- Task brief -
From the prospectus excerpt on issuance expenses and indemnification, list every fee or expense category that appears in the table of estimates before the "Total" line.

- Extracted text -
INFORMATION NOT REQUIRED IN PROSPECTUS

 


Item 14.

Other Expenses of Issuance and Distribution.

 

The following table sets forth the estimated fees and expenses in connection with the shelf registration of the securities registered under this registration statement, other than any underwriting discounts and commissions. The actual amounts of such fees and expenses will be determined from time to time. All amounts shown are estimates except for the Securities and Exchange Commission (the “SEC”) registration fee.

 

SEC registration fee

 

$

6,225

 

FINRA fee

 

 

8,000

 

Legal fees and expenses

 

 

(1)

 

Accounting fees and expenses

 

 

(1)

 

Transfer agent and registrar fees and expenses

 

 

(1)

 

Printing and engraving expenses

 

 

(1)

 

Miscellaneous

 

 

(1)

 

 

 

 

 

 

Total

 

$

(1)

 

———————

(1)

These fees are calculated based on the securities offered and the number of issuances and accordingly cannot be estimated at this time.  

 

Item 15.   

Indemnification of Directors and Officers.

Subsection (a) of Section 145 of the General Corporation Law of the State of Delaware, or the DGCL, empowers a corporation to indemnify any person who was or is a party or who is threatened to be made a party to any threatened, pending or completed action, suit or proceeding, whether civil, criminal, administrative or investigative (other than an action by or in the right of the corporation) by reason of the fact that the person is or was a director, officer, employee or agent of the corporation, or is or was serving at the request of the corporation as a director, officer, employee or agent of another corporation, partnership, joint venture, trust or other enterprise, against expenses (including attorneys’ fees), judgments, fines and amounts paid in settlement actually and reasonably incurred by the person in connection with such action, suit or proceeding if the person acted in good faith and in a manner the person reasonably believed to be in or not opposed to the best interests of the corporation, and, with respect to any criminal action or proceeding, had no reasonable cause to believe the person’s conduct was unlawful.

 

Subsection (b) of Section 145 empowers a corporation to indemnify any person who was or is a party or is threatened to be made a party to any threatened, pending or completed action or suit by or in the right of the corporation to procure a judgment in its favor by reason of the fact that the person acted in any of the capacities set forth above, against expenses (including attorneys’ fees) actually and reasonably incurred by the person in connection with the defense or settlement of such action or suit if the person acted in good faith and in a manner the person reasonably believed to be in or not opposed to the best interests of the corporation, except that no indemnification shall be made in respect of any claim, issue or matter as to which such person shall have been adjudged to be liable to the corporation unless and only to the extent that the Court of Chancery or the court in which such action or suit was brought shall determine upon application that, despite the adjudication of liability but in view of all the circumstances of the case, such person is fairly and reasonably entitled to indemnity for such expenses which the Court of Chancery or such other court shall deem proper.

- Dataset -

Computed values

crystal & space group & functional & 400–700 nm absorption cross section per volume of a sphere in water in the small-particle limit [μm²/μm³] & 700–1350 nm absorption cross section per volume of a sphere in water in the small-particle limit [μm²/μm³] \\
\hline
Ca$_{3}$Ge$_{3}$Ir$_{2}$ & Cmcm & DFT (r2SCAN) & 21 & 7.9 \\
C$_{3}$In$_{2}$Ti$_{5}$ & R$\bar{3}$m & DFT (r2SCAN) & 13 & 5.3 \\
Ga$_{2}$In$_{2}$Pd$_{3}$ & Immm & DFT (r2SCAN) & 21 & 5.5 \\
MgAg3Au & Cmcm & DFT (r2SCAN) & 36 & 1.1 \\
CoTaZn & Cmcm & DFT (r2SCAN) & 11 & 4.6 \\
MoN & P6$_{3}$/mmc & DFT (r2SCAN) & 20 & 2.8 \\
MgSbSc & P4/nmm & DFT (r2SCAN) & 11 & 4.3 \\
Hf$_{4}$ScZn$_{5}$ & P4/mmm & DFT (r2SCAN) & 14 & 4.0 \\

Computed values

PBEsol gives a neutral oxygen interstitial (O_i) in Zn2Au2MgBa (space group C2/m, #12) (24-atom simulation cell, with respect to the elemental phases) a formation energy E_f of -3.22 eV.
Simulation summary

CaMg₂Bi₂ [P-3m1]; OFR2; lattice constant a: 4.714 Å; unit-cell edge length c: 7.603 Å; vs experimental value: a = 4.724, c = 7.651 Å (173 K, diffraction)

- Task response -
- SEC registration fee
- FINRA fee
- Legal fees and expenses
- Accounting fees and expenses
- Transfer agent and registrar fees and expenses
- Printing and engraving expenses
- Miscellaneous